Women Writing Holocaust Lives and Beyond is a project that involves a retrieval of a heterogeneity of women’s voices as historical subjects during the longue durée of the Holocaust, from which valuable insights can emerge for Holocaust Studies, Gender Studies, and Cultural Studies more broadly. From my larger study on the life writing of several hundred women in half a dozen languages, I shall offer a gendered analysis of representative case studies within their historical context, which range from wartime diaries that survived when their scribe did not to memoirs still appearing today. My aim is to provide insights for a more inclusive reconceptualization of the received history of the Holocaust and of its aftermath, illustrating how the narrative truths of the Holocaust, and of war more generally, must be built on collective and personal experiences of both genders. Women’s texts can challenge and modify our [pre]conceptions, at a moment when we are nearing an ‘after’ when personal accounts will no longer be forthcoming.
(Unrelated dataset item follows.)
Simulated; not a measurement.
{"subject": "Segregation of Zn to the coincidence interface of Mo(001) with TiN(001)", "series": ["Guests at the coincidence interface of Mo(001) with TiN(001), in which the guest changes", "Zn at the interfaces of Mo (bcc), in which the other material or the faces that meet changes"], "method": "Plane-wave PAW r²SCAN, at a cutoff of 510 eV, with no spin–orbit coupling, zero-point energy or entropy. The periodic cell has 146 sites and one guest for every 0.79 nm² of the interface, 8.9 Å from its images. Its size is fixed, and its second interface, whose atoms are held, is 15.0 Å away across the Mo. The learned potential PET-MAD proposed forms at the interface from 28 starts. r²SCAN relaxed 8 of those forms, mostly the likeliest to be lowest. The perfect crystal, in a cell of 128 sites, was searched likewise. The starts had the guest both on sites and in holes, and an atom that it replaces goes to the perfect crystal. A guest beside a vacancy wasn't tried, and a large one may lie lower there. Nor was it tried on the sites of the TiN or inside that, where it may lie lower. Relaxations ran to 0.015 eV/Å, looser than the program's default, on 5 k-points with a Gaussian smearing of 0.25 eV. Each energy is a single point on 33 k-points, at a smearing of 0.15 eV, with a search for lower electronic states, extrapolated to no smearing. In those the program solves a few k-points and interpolates to the rest, which isn't its default, and the search's trials take a coarser mesh. The other cells' meshes are about as dense. The other methods are such single points on r²SCAN's lowest structures, scaled to their own volume of Mo: PBEsol (480 eV, lengths × 0.9932) and RPBE (480 eV, lengths × 1.008). Neighbours are an element's atoms up to 1.25 times as far as its nearest. A segregation energy is a form's energy less that of the guest's lowest form in the perfect crystal, so a negative one means that the interface binds it. Whether the guest would dissolve or precipitate isn't tested.", "known_errors": "In our tests on 6 cases at interfaces, twice the area moved the lowest segregation energy by 0.04 eV on average (8% of the mean size, and at most 0.11 eV), and the change in the work of separation by 0.07 eV on average (8% of the mean size, and at most 0.18 eV). Harder searches on other potentials found a form over 0.05 eV lower, in the bulk or at the interface, in none of 20 random cases, and on the faces in 4 of 20. None of those tests had a compound wire or SiO2.", "lab_check": "Too few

Louise O. Vasvári (Ph.D., UC, Berkeley) is Professor Emerita of Comparative Literature and of Linguistics at Stony Brook University, where she also served as Associate Provost. She currently teaches in the Linguistics Department at New York University and has also taught in various visiting capacities, at ELTE and Szeged, and in Britain, France, and Taiwan. She works in medieval studies, historical and sociolinguistics, Holocaust Studies, and Hungarian Studies, all informed by gender theory within a broader framework of comparative cultural studies. In relation to Holocaust Studies she has published with Steven Tötösy, Imre Kertész and Holocaust Literature (2005), Comparative Central European Holocaust Studies (2009), and Comparative Hungarian Cultural Studies (2011).